Cleveland's largest steel plant, and the most efficient steel plant in the world, will undergo voluntary layoffs, but it doesn't seem to be cause for huge concern so far.
Those of us who have lived in Cleveland have heard this kind of news plenty over the past few decades. Plant layoffs used to be commonplace. But, as we told in our June 2008 story Men of Steel, that kind of feast and famine was supposed to be the old way of doing things.
Granted, as you can see below by the Morning Star tracking of the parent company's share price, our story came out just before a massive crashing of the share price which has fallen some 72 percent since our story was published.

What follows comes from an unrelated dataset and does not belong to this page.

1.0, 0.2296], ["N", 0.6667, 0.1667, 0.2296], ["N", 0.8333, 0.5, 0.2296], ["N", 0.0, 0.8333, 0.2296], ["N", 1.0, 0.3333, 0.2296], ["H", 0.3333, 1.0, 0.2508], ["H", 0.1667, 0.1667, 0.2508], ["H", 0.3333, 0.5, 0.2508], ["H", 0.5, 0.8333, 0.2508], ["H", 0.6667, 0.6667, 0.2508], ["H", 0.6667, 0.1667, 0.2508], ["H", 0.8333, 0.5, 0.2508], ["H", 0.0, 0.8333, 0.2508], ["H", 1.0, 0.3333, 0.2508], ["O", 0.0055, 0.4853, 0.6222], ["O", 0.3463, 0.1214, 0.7685], ["Nb", 0.5268, 0.7832, 0.8816], ["Ga", 0.2624, 0.9286, 0.7552], ["O", 0.1136, 0.9358, 0.9137], ["O", 0.484, 0.3262, 0.8169], ["O", 0.8143, 0.4539, 0.7111], ["O", 0.4142, 0.7734, 0.7073], ["Ga", 0.6963, 0.9773, 0.9427], ["O", 0.248, 0.9025, 0.7143], ["O", 0.8063, 0.768, 0.9087], ["O", 0.662, 0.5176, 0.8638], ["Ga", 0.0576, 0.9171, 0.8402], ["O", 0.6464, 0.5218, 0.9187], ["Ga", 0.4423, 0.9558, 0.7097], ["O", 0.3133, 0.4642, 0.7205], ["O", 0.146, 0.9665, 0.6662], ["O", 0.3045, 0.667, 0.9596], ["Nb", 0.0705, 0.9723, 0.7088], ["O", 0.9903, 0.5019, 0.9634], ["O", 0.8589, 0.0528, 0.917], ["O", 0.9499, 0.7442, 0.8212], ["O", 0.1223, 0.5766, 0.7186], ["O", 0.6409, 0.2077, 0.7804], ["O", 0.9996, 0.9999, 0.8636], ["Ga", 0.8081, 0.6143, 0.8909], ["O", 0.6835, 0.8456, 0.6216], ["Ga", 0.1893, 0.0231, 0.947], ["O", 0.8569, 0.4919, 0.9104], ["O", 0.6888, 0.2455, 0.6652], ["O", 0.5814, 0.8604, 0.7985], ["Ga", 0.1243, 0.723, 0.7007], ["O", 0.5535, 0.6849, 0.7503], ["O", 0.6953, 0.8255, 0.9618], ["O", 0.4427, 0.0084, 0.8083], ["O", 0.0073, 0.962, 0.6213], ["O", 0.9202, 0.0016, 0.7157], ["O", 0.9775, 0.7485, 0.713], ["Ga", 0.6148, 0.0691, 0.6498], ["Ga", 0.5106, 0.4592, 0.8892], ["O", 0.7211, 0.003, 0.6733], ["Ga", 0.5698, 0.0038, 0.7777], ["O", 0.0952, 0.9584, 0.7492], ["O", 0.0691, 0.6856, 0.6643], ["Ga", 0.8693, 0.9363, 0.8899], ["O", 0.9863, 0.7039, 0.8729], ["Nb", 0.8945, 0.111, 0.76], ["O", 0.9529, 0.3318, 0.6746], ["Ga", 0.1826, 0.1165, 0.7758], ["O", 0.9118, 0.2308, 0.7247], ["Ga", 0.4805, 0.189, 0.7972], ["Nb", 0.3784, 0.6399, 0.7345], ["O", 0.7943, 0.1675, 0.624], ["Ga", 0.496, 0.3508, 0.9427], ["O", 0.2257, 0.535, 0.664], ["Ga", 0.1254, 0.3438, 0.6596], ["O", 0.9753, 0.4608, 0.8596], ["O", 0.5194, 0.5139, 0.962], ["Ga", 0.9789, 0.8217, 0.7835], ["Ga", 0.8433, 0.3404, 0.6407], ["O", 0.3071, 0.1313, 0.6245], ["O", 0.7917, 0.4656, 0.8148], ["Ga", 0.3356, 0.8822, 0.8338], ["O", 0.4065, 0.3017, 0.9088], ["Ga", 0.147, 0.5046, 0.9456], ["Nb", 0.1758, 0.8368, 0.8933], ["Ga", 0.8237, 0.3566, 0.7882], ["O", 0.3466, 0.9203, 0.9115], ["Ga", 0.3685, 0.8498, 0.9441], ["O", 0.4187, 0.8311, 0.8604], ["O", 0.8626, 0.817, 0.6684], ["Ga", 0.9934, 0.1947, 0.9411], ["Ga", 0.3211, 0.9831, 0.6418], ["O", 0.5488, 0.8535, 0.9183], ["Ga", 0.6416, 0.4894, 0.8247], ["O", 0.2751, 0.6153, 0.7665], ["O", 0.4356, 0.9753, 0.6694], ["O", 0.1809, 0.7113, 0.8276], ["O", 0.8757, 0.2172, 0.7857], ["O", 0.3498, 0.1807, 0.9614], ["O", 0.2183, 0.8783, 0.9621], ["Ga", 0.1043, 0.5912, 0.7723], ["O", 0.9214, 0.4787, 0.7562], ["O", 0.0444, 0.0511, 0.9601], ["Ga", 0.6952, 0.6751, 0.9427], ["O", 0.0409, 0.1523, 0.6695], ["O", 0.1171, 0.988, 0.8043], ["Ga", 0.1685, 0.6323, 0.64], ["O", 0.3144, 0.3626, 0.6658], ["O", 0.2164, 0.1494, 0.7098], ["O", 0.8663, 0.9295, 0.781], ["O", 0.8387, 0.664, 0.623], ["O", 0.179, 0.8198, 0.6219], ["O", 0.5325, 0.9768, 0.9621], ["Ga", 0.0087, 0.4841, 0.8961], ["Ga", 0.3426, 0.3363, 0.7026], ["Nb", 0.9922, 0.5898, 0.8327], ["O", 0.1421, 0.2815, 0.6229], ["O", 0.1445, 0.3444, 0.9623], ["O", 0.4573, 0.5903, 0.8832], ["O", 0.6333, 0.451, 0.6709], ["Ga", 0.8923, 0.1308, 0.6916], ["O", 0.0514, 0.3723, 0.9177], ["Ga", 0.8734, 0.6061, 0.7383], ["O", 0.4267, 0.9251, 0.7516], ["Nb", 0.7109, 0.8326, 0.6586], ["O", 0.2276, 0.9334, 0.8571], ["O", 0.5148, 0.5156, 0.622], ["Nb", 0.6305, 0.3216, 0.698], ["Ga", 0.0009, 0.8044, 0.6446], ["O", 0.1547, 0.6567, 0.9084], ["O", 0.4889, 0.0172, 0.6201], ["O", 0.0173, 0.4831, 0.8033], ["O", 0.4986, 0.346, 0.7169], ["Ga", 0.8287, 0.4912, 0.9477], ["O", 0.7005, 0.9885, 0.7536], ["O", 0.6409, 0.6429, 0.8082], ["Ga", 0.9613, 0.4097, 0.7134], ["O", 0.5495, 0.6764, 0.6688], ["O", 0.6579, 0.3473, 0.9608], ["O", 0.8292, 0.1466, 0.9621], ["Ga", 0.1417, 0.1174, 0.6411], ["O", 0.7067, 0.3734, 0.6196], ["Nb", 0.6705, 0.7769, 0.7822], ["Ga", 0.6699, 0.5041, 0.6358], ["O", 0.095, 0.2025, 0.7646], ["O", 0.833, 0.6522, 0.9621], ["O", 0.7029, 0.8773, 0.8686], ["O", 0.5733, 0.1431, 0.7125], ["O", 0.8192, 0.6855, 0.7641], ["O", 0.1167, 0.7644, 0.7711], ["Ga", 0.3951, 0.5483, 0.6481], ["O", 0.3341, 0.6549, 0.6213]]}, "structure_after_r2scan": {"lattice_angstrom": [[9.567, 5.524, 0.0], [-9.567, 5.524, 0.0], [0.0, 0.0, 48.037]], "sites_fractional":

And global demand for steel is weakening due to the global financial meltdown (which technically is not a recession -- at least until the fourth quarter GDP numbers are released in January). A Reuters analysis piece published here says that steel demand could be suffering until next summer.
The Cleveland plant has idled its blast furnaces, but the layoffs so far are all voluntary. Don Whipkey, who was prominently featured in our story, says 11 workers were hired last week. Management is telling the union they should restart by late January or early February.
"There's no sense of panic. Actually, guys are looking for time off," he says.
The plant is increasing training for employees and keeping folks busy, just like they said they would, he says.
So nobody is overly frightened about the future of steel in Cleveland, Whipkey says. Not that it's easy to scare a steelworker: "We've been through it all."